Task instructions — Sort through the data and copy the lines holding the word "rSCAN".

(Stored items)
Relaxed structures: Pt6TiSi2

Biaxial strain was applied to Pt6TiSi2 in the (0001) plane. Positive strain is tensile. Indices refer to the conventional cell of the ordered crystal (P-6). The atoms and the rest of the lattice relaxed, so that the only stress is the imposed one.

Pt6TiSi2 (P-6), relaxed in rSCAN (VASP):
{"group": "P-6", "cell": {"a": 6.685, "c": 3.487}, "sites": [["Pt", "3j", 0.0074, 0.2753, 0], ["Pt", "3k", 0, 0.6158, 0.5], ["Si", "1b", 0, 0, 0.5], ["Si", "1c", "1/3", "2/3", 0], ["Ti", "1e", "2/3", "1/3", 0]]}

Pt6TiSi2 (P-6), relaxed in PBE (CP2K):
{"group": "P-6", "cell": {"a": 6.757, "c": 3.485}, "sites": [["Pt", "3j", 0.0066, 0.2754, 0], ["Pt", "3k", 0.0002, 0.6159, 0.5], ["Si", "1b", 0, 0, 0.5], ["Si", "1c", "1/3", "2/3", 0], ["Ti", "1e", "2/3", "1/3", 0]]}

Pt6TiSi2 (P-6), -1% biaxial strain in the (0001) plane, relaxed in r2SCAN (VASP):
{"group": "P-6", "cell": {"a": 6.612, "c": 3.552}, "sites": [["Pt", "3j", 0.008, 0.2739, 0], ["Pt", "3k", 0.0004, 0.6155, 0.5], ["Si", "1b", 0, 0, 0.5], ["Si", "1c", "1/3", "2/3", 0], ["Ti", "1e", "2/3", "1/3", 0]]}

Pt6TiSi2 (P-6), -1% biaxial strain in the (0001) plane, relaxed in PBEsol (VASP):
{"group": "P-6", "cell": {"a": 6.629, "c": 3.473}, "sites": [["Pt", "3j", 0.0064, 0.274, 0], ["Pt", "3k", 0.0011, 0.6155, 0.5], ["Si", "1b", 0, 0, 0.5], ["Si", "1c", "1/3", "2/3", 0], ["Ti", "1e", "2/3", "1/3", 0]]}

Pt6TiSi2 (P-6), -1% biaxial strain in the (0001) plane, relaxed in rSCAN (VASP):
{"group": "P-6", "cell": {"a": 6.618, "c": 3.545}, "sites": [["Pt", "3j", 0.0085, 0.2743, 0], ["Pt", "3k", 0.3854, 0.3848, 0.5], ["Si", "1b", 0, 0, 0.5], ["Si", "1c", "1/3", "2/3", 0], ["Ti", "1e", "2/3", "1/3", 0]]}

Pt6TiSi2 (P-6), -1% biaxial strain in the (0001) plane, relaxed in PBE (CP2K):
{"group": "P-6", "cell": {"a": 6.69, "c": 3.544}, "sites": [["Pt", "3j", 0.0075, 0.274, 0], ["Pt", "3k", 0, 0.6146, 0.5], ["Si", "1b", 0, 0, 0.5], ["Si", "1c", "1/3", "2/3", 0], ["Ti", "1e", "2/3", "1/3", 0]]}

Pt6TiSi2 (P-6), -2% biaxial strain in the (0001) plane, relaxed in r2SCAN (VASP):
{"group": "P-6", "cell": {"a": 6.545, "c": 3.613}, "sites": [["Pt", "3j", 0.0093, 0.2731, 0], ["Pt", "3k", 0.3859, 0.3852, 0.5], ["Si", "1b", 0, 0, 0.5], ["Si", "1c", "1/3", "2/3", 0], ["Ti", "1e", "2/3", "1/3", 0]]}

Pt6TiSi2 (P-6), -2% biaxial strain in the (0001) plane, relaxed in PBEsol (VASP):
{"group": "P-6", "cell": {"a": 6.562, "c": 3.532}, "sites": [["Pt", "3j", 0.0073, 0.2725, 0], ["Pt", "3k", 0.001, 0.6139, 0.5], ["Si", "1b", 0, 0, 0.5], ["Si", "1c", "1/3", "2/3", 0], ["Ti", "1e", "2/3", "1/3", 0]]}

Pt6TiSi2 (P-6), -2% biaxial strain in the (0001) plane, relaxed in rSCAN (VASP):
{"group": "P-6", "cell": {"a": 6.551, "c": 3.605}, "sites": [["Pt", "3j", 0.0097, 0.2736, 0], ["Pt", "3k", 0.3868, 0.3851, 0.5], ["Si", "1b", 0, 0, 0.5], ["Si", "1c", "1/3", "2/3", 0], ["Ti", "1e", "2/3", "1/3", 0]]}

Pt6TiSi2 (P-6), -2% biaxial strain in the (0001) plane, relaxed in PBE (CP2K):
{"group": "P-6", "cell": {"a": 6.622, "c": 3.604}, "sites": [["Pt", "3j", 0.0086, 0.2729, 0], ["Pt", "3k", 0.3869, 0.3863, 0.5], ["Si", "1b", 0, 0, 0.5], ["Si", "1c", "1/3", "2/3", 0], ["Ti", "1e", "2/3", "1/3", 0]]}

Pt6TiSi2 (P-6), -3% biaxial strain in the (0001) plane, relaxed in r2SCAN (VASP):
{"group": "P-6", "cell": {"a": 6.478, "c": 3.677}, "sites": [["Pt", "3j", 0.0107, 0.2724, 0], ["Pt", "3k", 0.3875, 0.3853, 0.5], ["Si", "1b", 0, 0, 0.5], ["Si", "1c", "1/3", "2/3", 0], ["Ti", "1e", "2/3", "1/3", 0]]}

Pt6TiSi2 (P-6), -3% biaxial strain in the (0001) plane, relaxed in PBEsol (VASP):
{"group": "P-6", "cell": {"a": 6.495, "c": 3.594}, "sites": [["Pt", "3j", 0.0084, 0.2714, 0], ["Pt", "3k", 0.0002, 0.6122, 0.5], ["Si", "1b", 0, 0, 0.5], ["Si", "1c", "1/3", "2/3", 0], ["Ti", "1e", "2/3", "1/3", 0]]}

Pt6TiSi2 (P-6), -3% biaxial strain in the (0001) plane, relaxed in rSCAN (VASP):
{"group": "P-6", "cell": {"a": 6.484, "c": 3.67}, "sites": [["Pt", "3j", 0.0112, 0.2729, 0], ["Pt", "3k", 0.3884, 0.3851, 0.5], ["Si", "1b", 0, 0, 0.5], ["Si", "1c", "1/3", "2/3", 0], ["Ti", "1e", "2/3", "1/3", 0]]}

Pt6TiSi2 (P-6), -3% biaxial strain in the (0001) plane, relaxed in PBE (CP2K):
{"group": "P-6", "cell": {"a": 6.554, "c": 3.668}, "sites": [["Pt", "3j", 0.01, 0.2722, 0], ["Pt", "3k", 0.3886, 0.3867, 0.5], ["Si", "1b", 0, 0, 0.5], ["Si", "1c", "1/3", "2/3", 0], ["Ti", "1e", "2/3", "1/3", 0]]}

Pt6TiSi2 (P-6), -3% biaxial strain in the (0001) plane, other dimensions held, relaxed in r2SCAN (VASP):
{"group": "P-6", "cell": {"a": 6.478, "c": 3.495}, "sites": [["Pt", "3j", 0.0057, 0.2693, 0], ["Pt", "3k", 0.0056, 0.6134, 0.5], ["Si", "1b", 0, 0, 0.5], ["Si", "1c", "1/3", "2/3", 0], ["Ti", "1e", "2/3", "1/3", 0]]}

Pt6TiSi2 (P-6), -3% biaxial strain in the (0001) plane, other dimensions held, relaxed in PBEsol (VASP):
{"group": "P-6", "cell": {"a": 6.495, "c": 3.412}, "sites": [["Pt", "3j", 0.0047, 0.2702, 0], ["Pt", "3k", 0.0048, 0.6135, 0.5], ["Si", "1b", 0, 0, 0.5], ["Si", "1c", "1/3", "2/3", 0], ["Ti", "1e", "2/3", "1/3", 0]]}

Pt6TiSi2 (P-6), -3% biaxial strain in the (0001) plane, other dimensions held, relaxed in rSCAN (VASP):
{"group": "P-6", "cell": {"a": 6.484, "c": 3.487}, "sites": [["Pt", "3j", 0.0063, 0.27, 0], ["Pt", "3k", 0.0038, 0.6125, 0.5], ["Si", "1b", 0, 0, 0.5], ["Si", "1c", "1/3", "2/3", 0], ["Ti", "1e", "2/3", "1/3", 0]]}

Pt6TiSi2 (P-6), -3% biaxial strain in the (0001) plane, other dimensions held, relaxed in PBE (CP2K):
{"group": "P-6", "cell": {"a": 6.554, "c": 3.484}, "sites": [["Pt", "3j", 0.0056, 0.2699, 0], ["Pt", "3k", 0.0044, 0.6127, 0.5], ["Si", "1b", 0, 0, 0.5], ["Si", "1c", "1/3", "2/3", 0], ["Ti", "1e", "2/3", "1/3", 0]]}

Solution to the problem —
Pt6TiSi2 (P-6), relaxed in rSCAN (VASP):
Pt6TiSi2 (P-6), -1% biaxial strain in the (0001) plane, relaxed in rSCAN (VASP):
Pt6TiSi2 (P-6), -2% biaxial strain in the (0001) plane, relaxed in rSCAN (VASP):
Pt6TiSi2 (P-6), -3% biaxial strain in the (0001) plane, relaxed in rSCAN (VASP):
Pt6TiSi2 (P-6), -3% biaxial strain in the (0001) plane, other dimensions held, relaxed in rSCAN (VASP):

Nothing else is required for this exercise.